◆ WHAT YOU SHOULD DO ◆
Your answer should be one number, the count of lines in the data that hold "spin".

Saved data entries
____________________

Simulation summary

Y3Pt5 (Cmcm) | r2SCAN | Fermi-level DOS including spin-orbit effects 0.38 per eV per atom | cohesive energy with SOC 5.94 eV atom⁻¹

LaSF (P4/nmm), +3% biaxial strain in the (001) plane by DFT (PBEsol) → out-of-plane strain ε⊥ for the (001) orientation -3.139 %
DFT results

C₈H₁₀N₂O₆ [No. 1], at a pressure of 4.5 GPa | G0W0+BSE | binding energy E_bind of the lowest momentum-direct exciton 1.492 eV | E_X (lowest bright state) 4.377 eV | n at 589 nm including e–h interaction 1.712
indium(III) antimonide [No. 53], [001] axis strained uniaxially by -1.5% | PET-MAD-S 1.6 (machine-learned potential) | energy relative to the unstrained structure 1.513 meV atom⁻¹ | uniaxial stress (tension positive) -1.137 GPa
TeO₂Cl₂ [No. 123] | r2SCAN+D3(BJ) | volume per atom 22.5 Å³ per atom
U3Si [Pm-3m] | DFT (PBEsol) | volume per atom 18.5 Å³ per atom [expt.: volume = 20.52 Å³/atom (diffraction)]
CsKCu₂C₄ [No. 123], (001) in-plane biaxial strain of +1% | hybrid DFT (HSE06) | calculated energy gap 3.09 eV
Sn₃Ge₇Si₂ [No. 8], (010) in-plane biaxial strain of -1% | DFT (r2SCAN) | a-axis length 15.28 Å | unit-cell parameter b 4.127 Å | c-axis lattice parameter 9.785 Å | mass density 5.154 g/cm3 | mean distance to the closest neighbouring atom 2.473 Å | minimum first-shell coordination distance d_min of Ge 2.384 Å
C₃H₅NS₂ [No. 2] | PBE0 | calculated energy gap 4.76 eV
CuMnO₂ [No. 2] | r2SCAN+rVV10 | highest spin moment of any atom 3.670 μ_B [expt.: ordered moment = 3.05 μB (triclinic, magnetically ordered, powder, for Mn, earlier neutron diffraction)]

____________________

◆ PROBLEM SOLUTION ◆
2